13. An apparatus as claimed in any one of claims 1 to 12, wherein the means for supplying the gas to the vessel includes means for venting gas in the vessel to atmosphere.

14. An apparatus as claimed in claim 13 including means for ensuring that if the volume of solution dispensed is less than the volume of the vessel between the first and second predetermined levels the supply of gas to the vessel is terminated and gas in the vessel is vented to atmosphere via said venting means.

15. An apparatus as claimed in any one of claims 1 to 14, wherein the vessel is equipped with the pressure release valve adapted to open if gas pressure therein exceeds a predetermined value.

16. A vessel for dissolving a gas in a liquid comprising an upper chamber provided both with means for supplying the gas thereto and a spray nozzle inlet for supplying the liquid thereto, and a lower chamber opening upwardly into the bottom of the upper chamber through an aperture which is appreciably smaller than the cross-sectional size of the upper chamber.

17. A vessel as claimed in claim 16, wherein the aperture and the cross-section of the upper chamber are substantially circular, the ratio of the diameter of the aperture to the diameter of the upper chamber being a maximum 1:3.

18. A vessel for dissolving a gas in a liquid comprising an upper chamber provided both with means for supplying the gas thereto and a spray nozzle inlet for supplying the liquid thereto, and a lower chamber opening upwardly into the bottom of the upper chamber and having a cross-sectional size appreciably smaller than the cross-sectional size of the upper chamber.

19. A vessel as claimed in claim 18, wherein the upper and lower chambers are substantially circular in cross-section, the ratio of upper to lower chamber diameter being a minimum of 3:1.

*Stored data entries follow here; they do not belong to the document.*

Computed values

Crystal	Space group	System	experiment	Theory	Remark	Result
monoclinic K<sub>4</sub>P<sub>3</sub>I<sub>3</sub>	Cm, No. 8	-	-	HSE06@PBE	-	calculated E<sub>g</sub>^dir 2.701 eV
tetragonal BaCaTi<sub>2</sub>O<sub>6</sub> (barium calcium titanium oxide)	P4/mmm, No. 123	under an applied pressure of 12 GPa	-	PBE	-	average volume per atom 11.6 Å³ per atom
lanthanum diiodide	-	sheet	-	PBEsol	-	work function φ 3.88 eV
cubic intermetallic MgCuBi	F-43m, No. 216	cell parameters taken from MgCuSn	-	r2SCAN	-	calculated band gap 0.00 eV
Cs3TaNb2O9	Cm	on the lattice of Rb3TaNb2O9	-	PBEsol	doubtful	m<sub>h</sub>* (harmonic average over directions) 1.287 m_0
trigonal VMo<sub>3</sub>N<sub>4</sub> (vanadium molybdenum nitride)	P-3m1, No. 164	-	-	r2SCAN	-	a 2.835 angstrom; c-axis lattice parameter 11.15 angstrom; theoretical density 8.446 g/cc; mean distance to the closest neighbouring atom 2.135 angstrom; shortest center-to-vertex distance in the V coordination polyhedron 2.104 angstrom; maximum first-shell V–neighbour separation r<sub>max</sub> 2.104 angstrom
orthorhombic NiPdGe<sub>2</sub> (nickel palladium germanide)	Pmn2<sub>1</sub>, No. 31	biaxial ε<sub>∥</sub> = -1.5%, (001) plane	-	LDA	-	calculated band gap 0.00 eV
hexagonal tungsten mononitride	P-6m2, No. 187	-1% [1-100] uniaxial strain	-	r2SCAN	-	D(E) averaged from about 0.2 eV below to about 0.2 eV above E<sub>F</sub> 0.495 states/eV per atom; mean magnitude of the group velocity on the Fermi surface 7.293 10⁵ m/s; E<sub>strain</sub> 1.699 meV per atom; uniaxial stress (tension positive) -5.213 GPa
trigonal Na<sub>14</sub>Ni<sub>2</sub>O<sub>9</sub> (sodium nickel oxide)	P-3, No. 147	-	-	PBE+U	-	net magnetization 0.16 μB per atom
trigonal YLaAl<sub>2</sub>O<sub>6</sub> (yttrium lanthanum aluminum oxide)	P-3m1, No. 164	-	-	MACE-MPA-0 (machine-learned potential)	-	average volume per atom 12.9 Å³ per atom
tetragonal Na<sub>2</sub>MnCoAs<sub>2</sub> (sodium manganese cobalt arsenide)	P-4m2, No. 115	(110) in-plane biaxial strain of +1.6%, no out-of-plane cell relaxation	-	PBEsol	doubtful	mean distance to the closest neighbouring atom 2.576 angstrom; shortest center-to-vertex distance in the Mn coordination polyhedron 2.382 angstrom; maximum first-shell Mn–neighbour separation r<sub>max</sub> 2.382 angstrom
Ba3SrMo4O16	P1	-0.75% biaxial strain in the (010) plane	-	PBEsol	-	m<sub>h</sub>* (harmonic average over directions) 3.025 m_0; E<sub>strain</sub> 0.616 meV per atom; ⟨σ<sub>∥</sub>⟩ (tension positive) -0.834 GPa
tetragonal Ba<sub>2</sub>NbSnO<sub>6</sub> (barium niobium tin oxide)	P4/mmm, No. 123	biaxial ε<sub>∥</sub> = +1.5%, (001) plane	-	PBE	-	relative change in the (001) interplanar spacing -0.928 %
orthorhombic Cd<sub>4</sub>Zn<sub>2</sub>SeTe<sub>5</sub>	Pmm2, No. 25	-	-	SevenNet-0+D3(BJ) (machine-learned potential)	-	average volume per atom 31.4 Å³ per atom
tetragonal CaBaZr<sub>2</sub>O<sub>6</sub> (calcium barium zirconium oxide)	P4mm, No. 99	-	-	r2SCAN	doubtful: it includes the strain energy of another functional's geometry	total energy with respect to the P4/mmm structure -2.65 meV per atom
monoclinic Mn<sub>2</sub>CrAsO<sub>7</sub>	Cm, No. 8	-	-	r2SCAN	-	largest on-site spin moment 4.260 μ_B
trigonal Ga<sub>2</sub>CO	P3m1, No. 156	-	-	PET-OMat-S (machine-learned potential)	-	average volume per atom 12.8 Å³ per atom
hexagonal WReS<sub>4</sub> (tungsten rhenium sulfide)	P-6m2, No. 187	-	-	rev-vdW-DF2	-	theoretical density 7.731 g/cc; mean distance to the closest neighbouring atom 2.410 angstrom; a 3.182 angstrom; c-axis lattice parameter 12.20 angstrom; mean distance d<sub>avg</sub> of the 3 nearest atoms from the S site 2.410 angstrom
orthorhombic bismuth tungstate	Cmce, No. 64	-	Bi2WO6 (Pca21): volume = 13.55 Å³/atom (diffraction)	r2SCAN	-	average volume per atom 13.5 Å³ per atom
AgAs2	Pa-3	-	-	MACE-MPA-0 (machine-learned potential)	-	ΔE<sub>f</sub> 0.19 eV per atom
orthorhombic ordered NiGe<sub>0.5</sub>Si<sub>0.5</sub>	Pmn2<sub>1</sub>, No. 31	-	-	PET-OMat-S (machine-learned potential)	-	ΔE<sub>f</sub> -0.38 eV per atom
orthorhombic zinc tin nitride	Pmn2<sub>1</sub>, No. 31	-	-	WC	doubtful: it includes the strain energy of another functional's geometry	ΔE relative to the Pna21 configuration 89.34 meV per atom
MoVS2Se2	P3m1	+3% biaxial strain in the (0001) plane	-	LDA	doubtful: the average over energy may be far from the value at the Fermi level itself, and can even change the other way	D(E) averaged from about 0.2 eV below to about 0.2 eV above E<sub>F</sub> 0.374 states/eV per atom; spin polarisation of the electronic states near the Fermi level -44.11 %
MgIn	P4/mmm	+2% biaxial strain in the (110) plane	-	AM05	-	calculated band gap 0.00 eV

20. A vessel as claimed in any one of claims 16 to 19 which is a carbonator.

21. A vessel for dissolving a gas in a liquid substantially as hereinbefore described with reference to and as illustrated in Figure 4 of the accompanying drawings.

22. An apparatus as claimed in any one of claims 1 to 15, wherein the vessel is a vessel as claimed in any one of claims 16 to 21.

23. An apparatus as claimed in claim 1 and substantially as hereinbefore described.

24. An apparatus for dissolving a gas in a liquid and repeatedly dispensing a fixed volume of the resulting solution substantially as hereinbefore described with reference to and as illustrated in Figure 1 or Figure 1 as modified by any one or more of Figures 2(a), 2(b), 2(c), 2(d) or 4 of the accompanying drawings.

25. A method for dissolving a gas in a liquid and repeatedly dispensing a fixed volume of the resulting solution comprising supplying the liquid and gas to a vessel so that the liquid level in the vessel reaches a first predetermined level but no higher, permitting the gas to dissolve in the liquid, and dispensing the resulting solution from the vessel until the liquid level reaches a second and lower predetermined value but no lower, the volume of the vessel between the first and second predetermined levels being the fixed volume, and the supply of liquid to the vessel and dispensing of the resulting solution being operationally linked to the vessel liquid level so that supply of liquid to the vessel occurs when dispensing is initiated if the vessel liquid level is below the first predetermined level and dispensing ceases when the vessel liquid level has decreased to the second predetermined level.

26. A method as claimed in claim 25, wherein the gas is carbon dioxide.

27. A method as claimed in claim 25 and substantially as hereinbefore described.

28. A method as claimed in claim 25 and substantially as hereinbefore described with reference to the accompanying drawings, FIGURE 3 in particular.

29. A carbonated beverage, e.g. carbonated wine, which has been produced by the use of an apparatus as claimed in any one of claims 1 to 15 or 22 to 24 or a method as claimed in any one of claims 26 to 28.